Effective Time Management

Effective Time Management

Here at KEDARit, we have a informal book club. Usually, someone says they are reading a fantastic book, and a lot of us end up getting our own copies. Then, during coffee and smoke breaks, we might discuss.

Recently, Charles Williams, our CEO, recommended that we check out, “The 7 Habits of Highly Effective People,” by Stephen Covey. I had heard of this book, but I never got a chance to read it. After his recommendation, I figure it is time to check it out. I am about halfway through it, but I am already making changes based on its recommendations.

One thing that I struggle with is time management. It seems like I have way too many things on my plate, both at work and at home. And like most people, I have a simple but excellent To Do list application on my phone. It works fairly well, but my tasks list never seems to shrink. Some tasks stay on my list, it seems like, forever. Sometimes I think I add meaningless trivial tasks to my list, just so that I can cross them out and feel productive.

This book showed me that I am actually using a very primitive system of time — or more accurately — task management. First, we cannot really manage time. We actually manage our tasks. Second, a simple To Do list helps in reminding what needs to be done, but nothing more than that. I could use a better system and add deadlines for each task. However, those deadlines are either totally arbitrary or absolute deadlines set up by someone else, like the IRS April 15th.
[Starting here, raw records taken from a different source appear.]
Computed values

At the PET-OMat-S (machine-learned potential) level, NaLi3Cl4 [Pm-3m] shows a volume per atom of 18.8 Å^3/atom. According to PBE, CdSnAs2 [I-42d] (on the lattice of CdGeAs2) has a computed E_gap of 0.00 eV. When unstrained CdSnAs2 (I-42d) is measured, the band gap is 0.26 eV.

PET-OMAD-S (machine-learned potential) gives La4ZnAg2Ga [R3m] (R3m order with 75% unlike pairs) an E_form of -0.4 eV atom⁻¹. r2SCAN predicts that Ag3NbS2Se2 [Cmm2] has an E_form of -0.5 eV atom⁻¹. PBEsol predicts that ordered Hf0.5Ti1.5Sn [P-3m1] has an E_form of -0.3 eV atom⁻¹. LDA predicts that Nb2Ru5Co [Pmmm] (remark: doubtful: it includes the strain energy of another functional's geometry) has an E_form of -0.1 eV atom⁻¹. PBEsol gives Zr2AgAuHg4 [Amm2] an E_form of -0.2 eV atom⁻¹. PBEsol gives WPt7 [Fm-3m] an E_form of -0.1 eV atom⁻¹. MACE-MPA-0 (machine-learned potential) predicts that FePt3Pd12 [P4/mmm] has an E_form of 0.0 eV atom⁻¹. PBEsol+D3(BJ) gives Bi4P3Se [Pm] (remark: doubtful: it includes the strain energy of another functional's geometry) an E_form of 0.0 eV atom⁻¹.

Within PET-OMat-S (machine-learned potential), HfTiTe10 [No. 38] (remark: doubtful: it includes the strain energy of another functional's geometry) is found to have a formation energy of -0.39 eV per atom.
Measurements on CuO (monoclinic, C2/c) find a formation enthalpy of -157.3 kJ/mol. Within DFT-PBEsol, copper(II) oxide (CuO) [No. 186] (remark: doubtful) is found to have a formation energy of -0.48 eV per atom.
Experiment gives Ta3N5 (Cmcm) a formation enthalpy of -849.8 kJ/mol (powder, high-temperature oxide melt drop solution calorimetry). tantalum(V) nitride (Ta3N5) [No. 63] was studied in DFT (LDA) (remark: doubtful: it includes the strain energy of another functional's geometry), where its formation energy equals -1.65 eV per atom.
In the lab, GeSb2Te4 (phase not stated) shows a formation enthalpy of -92 kJ/mol. GeSb2Te4 [R3m] was studied in DFT (LDA) (remark: doubtful: it includes the strain energy of another functional's geometry), where its formation energy equals -0.08 eV per atom.
Within rVV10, HfZrTiN3 [No. 44] (remark: doubtful: it includes the strain energy of another functional's geometry) is found to have a formation energy of -1.73 eV per atom.
Mg3CdH2F6 [No. 12] was studied in DFT-PBEsol, where its formation energy equals -2.44 eV per atom.
A sheet of CrNbSe4 [P2/m] (1 layer) was studied in rev-vdW-DF2, where its formation energy equals -0.56 eV per atom.
Ta6CN2 [No. 149] was studied in DFT-PBEsol, where its formation energy equals -0.94 eV per atom.
Experimentally, NiSi (Pnma) has a formation enthalpy of -85.3 kJ/mol (298 K). nickel monosilicide (NiSi) [No. 59] was studied in DFT-PBEsol, where its formation energy equals -0.55 eV per atom.
Ge2Sb4SeTe7 [Cm] was studied in SevenNet-0 (machine-learned potential) (remark: doubtful: it includes the strain energy of another functional's geometry), where its formation energy equals -0.15 eV per atom.
GeScSbSe4 [No. 160] was studied in PBE+D2 (remark: doubtful: it includes the strain energy of another functional's geometry), where its formation energy equals -0.44 eV per atom.
Ti3NiSi4 [Pm] was studied in DFT (LDA) (remark: doubtful: it includes the strain energy of another functional's geometry), where its formation energy equals -0.62 eV per atom.
Within PET-OMat-S (machine-learned potential), CuPt-ordered Ga2AsSb is found to have a formation energy of -0.21 eV per atom.
Within PBE+D3(BJ), an ultrathin sheet of BiVC2 [No. 156] (1 layer) is found to have a formation energy of 0.89 eV per atom.
Within DFT-r2SCAN, PdSe2 [Pa-3] is found to have a formation energy of -0.29 eV per atom.
Ti5NiPd2Si8 [No. 6] was studied in MACE-MPA-0 (machine-learned potential), where its formation energy equals -0.53 eV per atom.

ordered Sn0.25Si0.75(11-20) surface [P3m1, No. 156], 8.1 Å film, hydrogen-capped / PBE / ionization potential 4.8 eV
CaKCO3F(11-20) surface [P-6m2, No. 187], 12.7 Å film / PBEsol / ionization potential 5.8 eV
cadmium telluride, (10-10) thin film, about 12 Å thick / PBEsol / ionization potential 5.4 eV
alpha-germanium selenide [Pnma, No. 62], 2D sheet, 2 layers / rev-vdW-DF2 / ionization potential 4.7 eV [experiment: GeSe (orthorhombic layered, Pnma): ionisation energy 5.48 eV (XPS)]
tin monosulfide(010) surface [Pnma, No. 62], 4.0 Å film / PBE0@PBE / ionization potential 5.9 eV [experiment: SnS (Pnma): ionisation energy 4.71 eV (single crystal, 300 K, XPS)]
Mg2H2O3 [P-3m1, No. 164], 2D sheet, 2 layers / PBEsol+D3 / ionization potential 3.8 eV
zirconia(100) surface [P4_2/nmc, No. 137], 3.6 Å film / HSE06@PBE / ionization potential 7.3 eV
Sn3PbO8(010) surface [Cmmm, No. 65], 10.4 Å film / r2SCAN+rVV10 / ionization potential 7.5 eV
Bi2Sb2TeSe5, 2D sheet / revPBE+D3(BJ) / ionization potential 5.6 eV
indium(I) iodide, (001) thin film, about 12 Å thick, with Tl for the outermost In / HSEsol / ionization potential 5.4 eV
alumina(11-20) surface [R-3, No. 148], 9.6 Å film / PBE0@PBE / ionization potential 9.1 eV
Sc2CSe(11-20) surface [R-3m, No. 166], 3.5 Å film / PBE / ionization potential 4.2 eV
ZrSe3, sheet / PBEsol / ionization potential 5.2 eV
tetragonal strontium titanate(100) surface [I4/mcm, No. 140], 10.9 Å film / PBE / ionization potential 6.4 eV [experiment: SrTiO3 (cubic perovskite, Pm-3m): ionisation energy 7.5 eV ((001) face, photoelectron spectroscopy)]
rhombohedral tungsten disulfide, 2D sheet, 2 layers / r2SCAN+D3(BJ) (remark: doubtful) / ionization potential 5.4 eV [experiment: WS2 (R3m): ionisation energy 5.74 eV (film, 1 layer)]
TiSiO4 [Cmmm], (010) surface, 12.5 Å film / PBE+U / ionization potential 7.5 eV
2H-tungsten ditelluride, 2D sheet, 2 layers / PBE+rVV10L / ionization potential 4.7 eV
As2Sb2SeS5, sheet / PBEsol+D3(BJ) (remark: doubtful) / ionization potential 5.0 eV
cotunnite-type barium chloride(001) surface, 9.4 Å film / HSE06@PBE / ionization potential 7.8 eV
silver carbonate(001) surface [P2_1/m, No. 11], 9.8 Å film / PBEsol / ionization potential 6.2 eV
3R-gallium selenide, 2D sheet, 4 layers / PBE+D3(BJ) (remark: doubtful) / ionization potential 5.2 eV [experiment: GaSe (P-6m2): ionisation energy 5.4 eV (ultraviolet photoemission in ultrahigh vacuum)]
zinc disulfide(001) surface [Pa-3, No. 205], 12.0 Å film / HSE06@PBE / ionization potential 5.8 eV
SnHfSr2O6(100) surface [I4/m, No. 87], 5.6 Å film / LDA / ionization potential 5.7 eV
Ga3ScC3(11-20) surface [P-6m2, No. 187], 8.6 Å film / LDA / ionization potential 4.1 eV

According to the book, a better system would help us manage our tasks by importance, and by urgency. To start you can look at your To Do list and mark each task as either important or not important. Next, go through the list again, and mark each task as either urgent or not urgent. This will effectively categorize each task into four categories.

  1. Important and urgent,
  2. Not important and urgent,
  3. Important and not urgent, and
  4. Not important and not urgent.

Once we break down our list like this, it becomes very clear that we should tackle important and urgent tasks first. Then, perhaps not important and urgent tasks. Then, important and not urgent tasks. If we don’t tackle important and not urgent tasks in time, these tasks become important and urgent. If we have too many tasks which are both important and urgent, then we are in crisis mode.

According to the book, most people operate in crisis mode. The author recommends that we always keep tasks in Category 1 and 2 as few as possible. And always take care of Category 3 tasks before these become Category 1 and put us into crisis mode. In crisis mode, our stress level goes up. With higher stress levels, we are more likely to make mistakes.

For example, filing tax return is important. But, if we wait until April 14th to file tax returns, it becomes urgent and increases our stress level. With higher stress level, we are more likely to make filing mistakes.

Note that tasks in Category 4 might be our hobbies, vacation plans, working out, social interactions, prayers and other things that make us feel good. We can ignore these tasks for a short period of time. However, ignoring these tasks for too long can actually turn them into important or even important and urgent tasks.

For example, regular workout might not be very important right now, but if we ignore working out for too long, it may become a health crisis with obesity or other weight related health problems. Or for another example, socialization with friends and family might not seem like very important and urgent task, but if we ignore it for too long, we run the risk of feeling isolated and alone. Also, our friends and family will feel distant. So when we really need them, they may not be available for us. And we will feel urgency to restore our relationships.

With this new knowledge, I have been searching for a tool that is based on this principle of task management. I found one website: http://weekplan.net/. I have not fully tested it yet, so I cannot say how good it is. However, the simplest solution I can think of is a simple spreadsheet with four columns. First column is for the tasks that are important and urgent, second column for the tasks that are not important but urgent. Then important and not urgent tasks. The last column, of course, has tasks which are not important and not urgent. In an ideal situation, Columns 1 and 2 would always be empty.

Last point is that once a week, we should  go through our tasks’ management tool and re-organize our tasks. Then plan on what tasks we will accomplish in that week. A week, according to the author, is the ideal time frame for planning.